Police argued Thomas, another man and others who were not charged fired gunshots from a car at six people standing on a street corner on Dec. 24, 2004, documents show. Bercy was killed.
Detectives quickly zeroed in on Thomas, a suspected gang member who once pointed an "inoperable handgun" at police, but it quickly became clear they had no eyewitness identification or other credible evidence he was involved in the shooting, the report states.
Thomas told detectives he was in Queens playing video games during the time the fatal shooting unfolded, according to the report.
Gonzalez's team wrote that it became "apparent that the police were intent on arresting defendant for this crime regardless of the lack of evidence pointing to defendant’s participation," according to the report.
The chief accusation against the detectives centers around a photo lineup.
While a detective waited for a prior arrest photo of Thomas to be unsealed, they used a picture of another Sheldon Thomas to show a witness, the report states. Even though the witness identified the wrong Thomas, cops went to arrest the Sheldon Thomas they suspected, according to the report
A detective then lied on the stand about the photo array and about never knowing Thomas, the DA investigators found.

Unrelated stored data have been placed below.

Calculated properties

hydrogen-passivated silicon (001) 2×1 surface with one buried C atom just under the reaction site, reaction Si2H6(g) + H* → SiH3* + SiH4(g) (exchange with a surface group; the molecule's Si atom gives one of its own H atoms to the leaving group, and takes the surface's) at a surface Si atom, 2.36 nm² surface cell by r2SCAN+rVV10 → zero-point vibrational energy (ZPVE) correction to the barrier height, measured from the adsorbed state -0.05 eV, ΔE$_{ZPE}$ of the TS with respect to the separated reactants -0.01 eV, change in the pre-reaction adsorption energy on including ZPE 0.04 eV, zero-point energy correction to the reaction energy from the separated reactants to the separated products -0.02 eV
gas-phase reaction ScCp2(NMe2) → ScCp2 + NMe2 by a collision-limit estimate on PBE0-D3(BJ) (remark: not checked against measurements) → common logarithm of an upper bound on the high-pressure-limit rate constant in s⁻¹ at 200 °C -12.1, common logarithm of an upper bound on the high-pressure-limit rate constant in s⁻¹ at 300 °C -6.4, common logarithm of an upper bound on the high-pressure-limit rate constant in s⁻¹ at 400 °C -2.5
InGaZnO$_4$ (amorphous), O atom (bonded to 1 In, 1 Ga and 2 Zn; 3.21 Å from the defect) at an O vacancy (charge 0; the missing O was bonded to 2 Ga and 2 Zn; nearest metals Ga at 1.4 Å, Zn at 1.6 Å, Zn at 2.3 Å, Ga at 2.4 Å and Zn at 3.5 Å) by LAK on r2SCAN geometries (remark: such values missed their lab check; a learned potential made the glass) → ¹⁷O quadrupole coupling C_Q (eQV_zz/h) -2.49 MHz
InAs (F-43m) with Be on 3.7% of the In sites (6.6×10²⁰ cm⁻³), periodic array of neutral dopants, at the undoped r2SCAN+rVV10 lattice, no spin-orbit coupling by TASK on r2SCAN geometries (remark: not checked against measurements) → E$_{VBM}$ − E$_F$ (pristine host, rigid bands, equal hole concentration) 0.210 eV, D(E$_F$) for rigid bands of the pure host at matched hole density 4.9e+21 per eV per cm³
cod adsorbed on Si-terminated IrSi(011) (axes b < a < c), cod: 1,5-cyclooctadiene by detailed balance with unit sticking on rev-vdW-DF2 (remark: this method missed its lab check on binding energies) → base-10 logarithm of the desorption rate constant in s⁻¹ at 200 °C 0.4, base-10 logarithm of the desorption rate constant in s⁻¹ at 300 °C 3.7, base-10 logarithm of the desorption rate constant in s⁻¹ at 400 °C 6.1
gas-phase dissociative electron attachment e⁻ + SnEtCl2 → SnCl2 + C2H5⁻ by PBE0-D3(BJ)//ωB97X-D3(BJ) (remark: not checked against measurements) → thermochemical threshold at 0 K 1.27 eV
tetragonal KNbO$_3$(001) thin film (space group P4mm) with gold (001) top and bottom electrodes shorted together, 17 cation planes thick, ending in KO, fcc Au strained to fit the film, abrupt single-domain model by PBEsol with a finer k-mesh on r2SCAN+rVV10 geometries (remark: the same calculation in r2SCAN+rVV10 missed its lab check; a band edge is near the Fermi level in r2SCAN+rVV10, so carriers may spill into the film; includes any change in the interface's bonding) → Δφ$_{Bn}$ on switching P from pointing toward the electrode to pointing away from it 0.31 eV
Ru(0001) slab with a (2×2) O_hcp adlayer at ¼ ML and 7.9 added Cl adatoms per nm², 1.01 nm² surface cell by RPBE//r2SCAN+rVV10 (remark: r2SCAN+rVV10 missed its lab check on level shifts) → vacuum level relative to the Fermi level 5.76 eV, change in work function from the unmodified surface 0.76 eV
Ir-on-Al point defect in the 52.2° asymmetric (3 $\bar{4}$ 0)//(2 $\bar{1}$1 10) Σ75 grain boundary of IrAl (CsCl structure), 1.49 antisite defects per nm², lowest-energy structure found by DFT-r2SCAN (remark: not checked against measurements; a lower structure may exist) → mean E$_{seg}$ per antisite atom (vs. substitutional site in bulk IrAl, negative = bound) -2.32 eV
*CH$_3$C(CH$_2$)CH$_3$ → *CH$_3$C(CH)CH$_3$ + *H over W(110) by r2SCAN+rVV10//rev-vdW-DF2 (remark: not checked against measurements) → ΔE$_r$ (each adsorbed species calculated separately) -0.59 eV
γ-InSe (R3m), interstitial Ta by r2SCAN+rVV10 with HSE06 band edges (remark: a lower state may be missing; a charge may not be stable) → maximum stable charge state 3 e
amorphous indium gallium zinc oxide with an atomic ratio of In:Ga:Zn = 2:1:1, O atom (bonded to 2 In, 1 Ga and 1 Zn at 1.85 to 2.33 Å), quenched sample no. 2, free of defects by DFT-r2SCAN (remark: such values missed their lab check; a learned potential made the glass) → ¹⁷O quadrupole coupling C_Q (eQV_zz/h) -2.62 MHz, quadrupolar asymmetry 0.69
wurtzite GaN, P incorporated on the N sublattice complexed with a vacancy on the N sublattice, charge 0, spin 1/2, about Cs symmetry, nucleus: Ga with 2 N at 1.96 Å, 1 P at 2.26 Å and 1 Ga at 2.65 Å, 3.15 Å from the atom with the most spin by DD-PBE0 on HSE06 geometries → ⁶⁹Ga quadrupole coupling constant 14.6 MHz, spin-up minus spin-down electron count in the atom's Voronoi cell 0.140 electrons
the reaction CHNH2* → NH2* + CH* on Rh(111) by r2SCAN+rVV10//rev-vdW-DF2 (remark: not checked against measurements; the slab's lower magnetic state isn't used) → ΔE$_r$ (each adsorbed species calculated separately) -0.53 eV
gaseous Cu(CH3C(O)CHC(CH2)O)(acac), acac: acetylacetonate by PW6B95-D3(BJ)//ωB97X-D3(BJ) (remark: the singlet is spin-contaminated, so the true gap may be twice this) → ΔE(triplet → singlet) 2.4 kJ mol⁻¹
F on O's site in amorphous In-Ga-Zn oxide (In:Ga:Zn = 2:1:2), at an O site originally bonded to Ga at 1.80 Å, Zn at 1.96 Å, In at 2.10 Å by DD-PBE0 (remark: a learned potential made the glass; not checked against measurements; one site in one model) → V_O filling energy per ½F$_2$ (charge 0 vacant, +1 occupied, ε$_F$ at the CBM, negative if energy is released) -3.49 eV, V_O filling energy per ½F$_2$ (charge +2 vacant, +1 occupied, ε$_F$ at the CBM, negative if energy is released) -4.70 eV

"Defendant was denied due process at every stage of this case such that his conviction was fundamentally unfair," their report states.
"Understandably, the police quickly focused on defendant—a known gang member with a prior gun charge, who had previously pointed a loaded firearm at police officers—as a suspect. But almost immediately, case detectives began conducting an improper investigation and violated defendant’s constitutional rights to get the result they wanted, including influencing a photo array identification procedure, arresting the defendant with no probable cause, and then lying on the stand to conceal their wrongdoing."